PROBLEM REQUIREMENTS ▸
List all the people's names that appear in the thread about deleted docs in Lucene, in the order in which they occur.

EXERCISE TEXT ▸

Hi,
A SparseBitset impl for DELETES would be fine if the model in Lucene
would encode deleted docs (it did that in earlier times). As deletes are
sparse (deletes are in most cases <40%), this would help to make the
iterator cheaper.
Uwe
Am 06.02.2024 um 09:01 schrieb Adrien Grand:
Hey Michael,
You are right, iterating all deletes with nextClearBit() would run in
O(maxDoc). I am coming from the other direction, where I'm expecting
the number of deletes to be more in the order of 1%-5% of the doc ID
space, so a separate int[] would use lots of heap and probably not
help that much compared with nextClearBit(). My mental model is that
the two most common use-cases are append-only workloads, where there
are no deletes at all, and update workloads, which would commonly have
several percents of deleted docs. It's not clear to me how common it
is to have very few deletes.

RECORDED INFORMATION ▸

Si 1.746 1.598 15.548
Si 3.936 3.701 15.507
O 4.94 2.377 15.593
O 2.398 3.116 15.717
O 1.866 6.163 16.704
O 5.186 0.005 16.813
O 4.337 4.601 16.778
O 4.504 7.486 16.785
O 0.921 1.313 16.899
O 0.694 10.274 16.926
K 0.071 4.027 17.387
K 3.442 9.957 17.51
Hf 3.514 6.079 17.943
Hf 6.848 11.868 18.053
K 0.012 7.99 18.486
K 3.383 1.955 18.609
O 2.533 4.669 19.097
O 2.76 7.673 19.07
O 6.025 1.382 19.218
O 5.176 5.977 19.183
O 5.858 10.461 19.211
O 1.588 11.784 19.292
O 1.056 2.867 20.279
O 5.422 3.605 20.403
Si 1.708 4.385 20.448
Si 6.426 2.282 20.489
Si 5.695 5.226 20.507
O 0.433 5.429 20.559
Si 2.969 8.272 20.553
Si 5.101 10.42 20.637
O 3.797 11.437 20.622
O 1.922 9.551 20.727
Si 2.153 11.193 20.68
O 4.488 8.875 20.767
O 2.576 4.361 21.809
O 2.6 7.272 21.755
O 6.215 1.634 21.945
O 5.147 5.812 21.909
O 5.99 10.634 21.954
O 1.665 11.869 22.057
K 6.88 8.052 22.311
K 3.477 1.838 22.57
Hf 3.393 5.848 22.96
Hf 6.841 0.087 23.238
K 6.773 3.881 23.592
K 3.288 10.068 23.795
O 1.607 5.788 24.048
O 5.047 0.157 24.215
O 4.081 7.359 24.234
O 4.241 4.493 24.311
O 0.58 1.566 24.493
O 0.688 10.704 24.557
O 1.252 8.259 24.882
Si 1.013 6.697 25.2
O 2.839 0.625 25.345
O 6.315 6.448 25.414
Si 5.121 7.579 25.415
O 5.722 9.071 25.387
O 2.267 3.204 25.508
Si 4.47 0.679 25.638
Si 3.82 3.626 25.581
Si 0.413 9.537 25.638
Si 1.612 1.672 25.736
O 4.803 2.347 25.775
O 1.652 6.258 26.685
O 4.361 7.396 26.903
O 4 4.514 27.026
O 4.826 11.957 27.013
O 0.867 9.593 27.144
O 1.186 1.521 27.256
Hf 3.232 6.116 27.632
K 2.464 11.317 27.824
K 5.912 1.867 28.139

A (11-23) slab (10 Hf, 20 K, 90 O and 30 Si atoms), relaxed in PBEsol with the first 101 atoms held:
150
Lattice="11.9648 0 0 5.9824 14.5525 0 0 0 31.9804" pbc="T T F"
O 5.465 5.084 12.039
O 10.451 14.301 12.054
O 13.479 6.895 12.182
O 15.059 12.189 12.208
O 13.39 14.192 12.161
Hf 5.982 1.128 12.352
O 4.557 2.616 12.544
O 2.888 4.619 12.497
O 4.468 9.913 12.523
O 7.408 9.804 12.63
O 7.496 2.507 12.651
O 12.482 11.725 12.665
O 6.071 13.6 12.745
K 1.994 1.52 12.75
Si 4.424 4.17 12.94
O 9.594 3.981 13.127
K 7.977 6.782 13.167
O 12.053 9.212 13.214
Si 11.225 3.796 13.31
Si 15.649 11.091 13.291
Hf 11.965 7.175 13.565
Si 8.28 3.258 13.839
Si 12.704 10.554 13.821
O 11.876 5.137 13.916
K 3.988 7.567 13.963
O 14.335 10.368 14.003
Si 7.541 10.179 14.19
O 5.894 0.749 14.385
K 9.971 12.829 14.38
O 11.447 2.624 14.465
O 4.557 4.545 14.5
O 16.433 11.842 14.479
O 7.496 4.436 14.607
O 9.076 9.73 14.633
O 7.408 11.733 14.586
Hf 5.982 13.221 14.778
O 8.871 2.16 14.923
O 10.451 7.454 14.948
O 10.539 0.157 14.969
O 1.514 0.048 15.076
O 13.39 7.345 15.056
O 6.5 9.266 15.091
O 12.053 11.141 15.17
K 13.959 13.613 15.175
Si 10.406 1.711 15.365
O 3.612 1.521 15.552
K 1.994 4.323 15.593
O 6.071 6.753 15.639
Si 5.243 1.336 15.735
Si 9.667 8.632 15.716
Hf 5.982 4.715 15.99
Si 6.722 8.094 16.246
Si 2.298 0.799 16.265
O 5.894 2.678 16.341
K 9.971 5.107 16.388
O 8.353 7.909 16.428
Si 13.523 7.719 16.615
K 15.953 10.37 16.805
O 5.894 12.842 16.81
O 5.465 0.165 16.89
O 10.539 2.085 16.925
O 10.451 9.383 16.904
O 1.514 1.976 17.032
O 13.39 9.274 17.011
O 3.094 7.271 17.058
Hf 11.965 10.762 17.203
O 8.871 14.253 17.348
O 4.468 4.995 17.373
O 10.539 12.25 17.394
O 7.408 4.886 17.481
O 12.482 6.806 17.516
O 13.479 12.141 17.502
O 6.071 8.682 17.595
K 7.977 11.154 17.6
Si 10.406 13.804 17.79
K 7.977 1.864 18.018
O 15.577 13.615 17.977
O 12.053 4.294 18.065
Si 3.684 6.172 18.141
Si 17.207 13.429 18.16
Hf 11.965 2.256 18.415
Si 12.704 5.635 18.671
Si 14.263 12.892 18.69
O 11.876 0.218 18.766
K 3.988 2.648 18.813
O 2.371 5.45 18.854
Si 7.541 5.26 19.041
K 9.971 7.91 19.23
O 11.876 10.383 19.235
O 4.468 6.923 19.329
O 5.465 12.258 19.315
O 7.408 6.815 19.437
O 10.539 14.179 19.35
O 9.076 4.811 19.483
O 13.479 14.07 19.457
Hf 5.982 8.303 19.628
O 10.451 2.535 19.798
O 4.557 9.79 19.819
O 14.853 11.794 19.773
O 6.5 4.347 19.941
O 7.496 9.682 19.927
K 12.073 12.899 8.216
O 8.527 13.908 8.223
O 1.135 1.64 8.396
K 3.554 3.805 8.79
Si 1.65 0.361 9.167
O 5.437 5.553 9.379
K 11.876 3.494 9.59
O 10.107 13.162 9.563
O 13.784 5.19 10.024
O 6.455 14.098 10.067
O 13.321 12.15 10.189
O 2.741 0.741 10.402
Si 5.241 6.215 10.777
K 13.516 9.474 10.772
O 6.138 11.551 10.838
Si 9.45 13.868 10.847
O 6.104 7.666 11.114
O 3.725 6.783 11.153
Si 6.669 13.067 11.318
Si 2.401 5.771 11.361
Hf 5.993 9.678 11.355
O 8.303 12.919 11.572
Si 13.529 12.63 11.683
O 11.957 3.318 12.01
K 13.968 9.024 20.029
O 12.087 6.22 20.054
Si 16.391 11.375 20.296
O 9.628 11.083 20.407
Si 9.524 3.607 20.541
Si 11.24 10.936 20.642
Hf 11.969 14.295 20.609
O 5.892 1.765 20.842
O 8.235 2.776 21.057
Si 6.638 3.237 21.217
Si 8.392 10.271 21.184
O 11.801 12.415 21.155
K 6.669 13.374 21.355
O 10.212 4.36 21.846
O 9.102 8.908 21.834
O 11.554 9.783 21.773
O 16.616 11.697 21.818
Hf 11.555 5.766 21.857
O 7.633 11.214 22.189
O 6.302 3.888 22.599
O 11.014 7.356 22.687
Si 10.475 8.975 22.818
K 8.036 5.375 23.434
K 5.853 10.769 23.744
O 10.303 9.446 24.276

A (20-23) slab (10 Hf, 20 K, 90 O and 30 Si atoms), relaxed in PBEsol with the first 55 atoms held:
150
Lattice="6.9079 0 0 3.4539 27.198 0 0 0 26.6636" pbc="T T F"
O 3.872 5.417 11.359
Si 2.227 5.27 11.526
Hf 3.454 15.464 11.532
Si 2.981 18.9 11.491
Si 4.681 25.658 11.538
Si 3.927 12.028 11.573
O 9.944 25.511 11.705
O 1.697 6.732 11.943
O 4.226 13.578 11.89
O 7.833 27.143 11.929
O 2.384 11.639 12.017
Si 5.154 4.73 12.141
K 3.454 22.354 12.275
O 7.68 23.139 12.325
O 7.833 9.506 12.364
O 5.151 16.293 12.378
K 6.908 1.627 12.65
O 4.941 11.161 12.56
Hf 6.908 7.678 12.656
K 6.908 13.729 12.662
O 1.966 4.194 12.751
O 5.983 5.849 12.948
O 5.211 26.26 12.934
O 2.682 19.414 12.986
K 6.908 20.199 13.036
Si 1.754 10.625 13.17
O 4.524 3.716 13.295
O 2.682 1.778 13.421
O 5.211 8.623 13.369
O 2.529 15.411 13.383
O 7.326 17.042 13.607
Si 2.981 3.327 13.738
Si 4.681 10.085 13.786
Si 5.68 16.895 13.773
Si 7.381 23.653 13.821
Hf 6.908 27.089 13.78
O 3.036 9.939 13.952
O 7.68 25.203 14.138
O 7.833 11.57 14.176
O 5.151 18.357 14.19
O 5.838 23.264 14.264
Si 8.608 16.355 14.389
K 3.454 6.781 14.523
O 5.151 0.72 14.625
O 7.68 7.566 14.573
O 4.379 21.131 14.611
O 8.395 22.787 14.808
K 3.454 13.252 14.897
Hf 3.454 19.303 14.903
K 3.454 25.354 14.909
O 5.42 15.819 14.999
O 2.682 3.842 15.234
O 5.211 10.687 15.181
O 2.529 17.475 15.195
K 6.908 4.626 15.284
K 4.431 19.941 6.893
K 7.603 9.84 7.261
O 3.146 10.733 7.308
O 4.869 13.587 7.757
K 6.621 25.861 7.828
O 8.967 19.978 7.864
O 4.174 26.632 7.889
O 5.605 7.943 8.214
Hf 3.458 12.259 8.287
K 3.735 5.667 8.373
O 5.085 3.438 8.548
O 1.707 13.122 8.481
O 6.934 15.259 8.541
O 6.008 23.5 8.543
K 3.512 23.988 8.675
O 6.657 5.658 8.822
O 1.334 7.8 8.79
O 5.905 19.539 8.852
Si 5.498 14.471 8.969
K 7.717 17.768 9.039
Si 0.469 0.286 9.196
O 0.779 1.901 9.194
Si 6.754 7.283 9.159
Si 9.158 20.772 9.228
Hf 6.76 3.729 9.389
Si 7.809 14.128 9.445
O 3.868 21.177 9.357
O 8.455 22.215 9.462
K 3.582 8.907 9.645
O 4.415 15.376 9.72
O 5.835 0.116 9.827
O 4.054 11.545 10.04
O 6.388 13.449 9.992
Si 5.173 20.352 10
K 3.438 2.08 10.091
O 7.871 25.08 10.097
O 1.742 4.536 10.175
Hf 6.856 23.232 10.247
O 4.915 26.861 10.421
O 8.862 19.806 10.561
O 6.306 7.575 10.715
O 8.657 14.706 10.673
O 6.001 21.442 10.865
Si 8.673 26.214 10.899
O 6.028 3.718 11.244
O 2.692 17.35 11.245
O 4.521 19.353 11.164
O 5.208 24.203 11.158
O 6.264 13.365 15.314
Si 5.227 22.233 15.365
O 7.978 15.409 15.68
O 6.079 27.165 15.72
Si 6.439 14.859 15.817
Hf 6.892 11.478 15.93
O 0.399 1.384 15.964
Si 7.331 8.071 16.042
Si 5.696 1.065 16.097
O 6.47 21.545 16.189
Si 8.037 21.94 16.153
O 7.56 9.617 16.435
O 8.946 20.587 16.358
O 4.37 23.143 16.453
O 5.883 7.484 16.559
O 5.028 2.409 16.699
Si 1.724 0.812 16.753
O 4.073 19.246 16.888
Hf 3.496 3.613 17.014
O 1.603 7.233 16.976
O 1.781 12.29 17.002
O 9.083 26.923 17.132
O 4.832 5.152 17.161
K 6.936 25.311 17.234
K 3.564 9.585 17.264
K 3.704 16.717 17.319
O 5.871 14.932 17.393
O 8.343 22.987 17.382
O 2.424 2.026 17.546
O 5.817 12.115 17.679
Si 5.261 6.585 17.837
Si 2.868 19.857 17.796
O 4.697 26.861 17.868
Hf 3.252 23.057 18.033
O 2.131 4.804 18.13
Si 1.313 6.128 18.09
Si 2.12 13.407 18.066
Si 5.402 13.552 18.23
O 3.708 13.774 18.186
O 8.931 18.764 18.544
Si 10.083 26.577 18.496
O 4.13 7.359 18.598
O 6.745 6.222 18.694
O 3.339 21.204 18.659
O 3.206 24.899 18.716
O 8.051 14.236 18.944
K 7.429 16.83 18.92

A (20-23) slab (10 Hf, 20 K, 90 O and 30 Si atoms), relaxed in PBEsol with the first 55 atoms held:
150
Lattice="6.9079 0 0 3.4539 27.198 0 0 0 26.6636" pbc="T T F"
O 3.872 5.417 11.359
Si 2.227 5.27 11.526
Hf 3.454 15.464 11.532
Si 2.981 18.9 11.491
Si 4.681 25.658 11.538
Si 3.927 12.028 11.573
O 9.944 25.511 11.705
O 1.697 6.732 11.943
O 4.226 13.578 11.89
O 7.833 27.143 11.929
O 2.384 11.639 12.017
Si 5.154 4.73 12.141
K 3.454 22.354 12.275
O 7.68 23.139 12.325
O 7.833 9.506 12.364
O 5.151 16.293 12.378
K 6.908 1.627 12.65
O 4.941 11.161 12.56
Hf 6.908 7.678 12.656
K 6.908 13.729 12.662
O 1.966 4.194 12.751
O 5.983 5.849 12.948
O 5.211 26.26 12.934
O 2.682 19.414 12.986
K 6.908 20.199 13.036
Si 1.754 10.625 13.17
O 4.524 3.716 13.295
O 2.682 1.778 13.421
O 5.211 8.623 13.369
O 2.529 15.411 13.383
O 7.326 17.042 13.607
Si 2.981 3.327 13.738
Si 4.681 10.085 13.786
Si 5.68 16.895 13.773
Si 7.381 23.653 13.821
Hf 6.908 27.089 13.78
O 3.036 9.939 13.952
O 7.68 25.203 14.138
O 7.833 11.57 14.176
O 5.151 18.357 14.19
O 5.838 23.264 14.264
Si 8.608 16.355 14.389
K 3.454 6.781 14.523
O 5.151 0.72 14.625
O 7.68 7.566 14.573
O 4.379 21.131 14.611
O 8.395 22.787 14.808
K 3.454 13.252 14.897
Hf 3.454 19.303 14.903
K 3.454 25.354 14.909
O 5.42 15.819 14.999
O 2.682 3.842 15.234
O 5.211 10.687 15.181
O 2.529 17.475 15.195
K 6.908 4.626 15.284
K 4.424 19.919 6.894
K 7.591 9.859 7.292
O 3.145 10.735 7.3
O 4.865 13.588 7.756
K 6.624 25.87 7.831
O 8.962 19.978 7.864
O 4.174 26.634 7.89
O 5.624 7.978 8.217
Hf 3.46 12.258 8.287
K 3.74 5.652 8.375
O 1.706 13.114 8.478
O 6.936 15.254 8.533
O 6.013 23.511 8.541
O 5.085 3.419 8.55
K 3.516 23.987 8.677
O 6.637 5.659 8.823
O 1.338 7.792 8.79
O 5.903 19.525 8.855
Si 5.499 14.472 8.968
K 7.719 17.759 9.053
Si 0.469 0.29 9.197
O 0.782 1.903 9.197
Si 6.754 7.281 9.158
Si 9.159 20.773 9.227
O 3.87 21.175 9.349
Hf 6.758 3.732 9.388
Si 7.81 14.124 9.441
O 8.458 22.216 9.466
K 3.588 8.898 9.676
O 4.418 15.379 9.717
O 5.836 0.117 9.828
O 4.053 11.544 10.038
O 6.389 13.447 9.988
Si 5.172 20.35 9.996
K 3.436 2.084 10.098
O 7.873 25.081 10.097
O 1.742 4.538 10.175
Hf 6.859 23.234 10.247
O 4.916 26.859 10.419
O 8.864 19.807 10.56
O 6.304 7.574 10.713
O 8.66 14.707 10.663
O 6.005 21.442 10.854
Si 8.674 26.215 10.899
O 6.027 3.718 11.244
O 2.693 17.351 11.239
O 4.521 19.357 11.165
O 5.208 24.203 11.157
O 6.24 13.368 15.301
Si 5.225 22.234 15.365
O 7.989 15.392 15.661
O 6.08 27.165 15.72
Si 6.446 14.857 15.813
Hf 6.883 11.49 15.933
O 0.4 1.384 15.962
Si 7.336 8.081 16.042
Si 5.697 1.068 16.096
O 6.469 21.549 16.192
Si 8.036 21.942 16.154
O 7.563 9.625 16.433
O 8.945 20.59 16.358
O 4.368 23.148 16.451
O 5.888 7.49 16.562
O 5.03 2.41 16.7
Si 1.727 0.816 16.751
O 4.071 19.25 16.887
Hf 3.499 3.619 17.014
O 1.61 7.24 16.974
O 1.679 12.348 17.016
O 9.084 26.925 17.132
O 4.84 5.153 17.154
K 6.935 25.308 17.23
K 3.602 9.596 17.289
K 3.712 16.71 17.326
O 5.969 14.925 17.411
O 8.343 22.991 17.381
O 2.427 2.029 17.544
O 5.78 12.11 17.672
Si 5.269 6.585 17.835
O 3.702 13.837 17.817
Si 2.869 19.86 17.797
O 4.7 26.865 17.868
Si 2.122 13.498 17.999
Hf 3.252 23.06 18.032
O 2.138 4.809 18.126
Si 1.321 6.135 18.087
Si 5.339 13.56 18.179
Si 10.086 26.576 18.489
O 4.134 7.351 18.599
O 8.93 18.777 18.553
O 6.752 6.22 18.69
O 3.345 21.211 18.656
O 3.205 24.904 18.718
O 8.254 14.367 19.012
K 7.44 16.838 19.004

ANSWER BELOW ▸
Uwe, Adrien Grand, Michael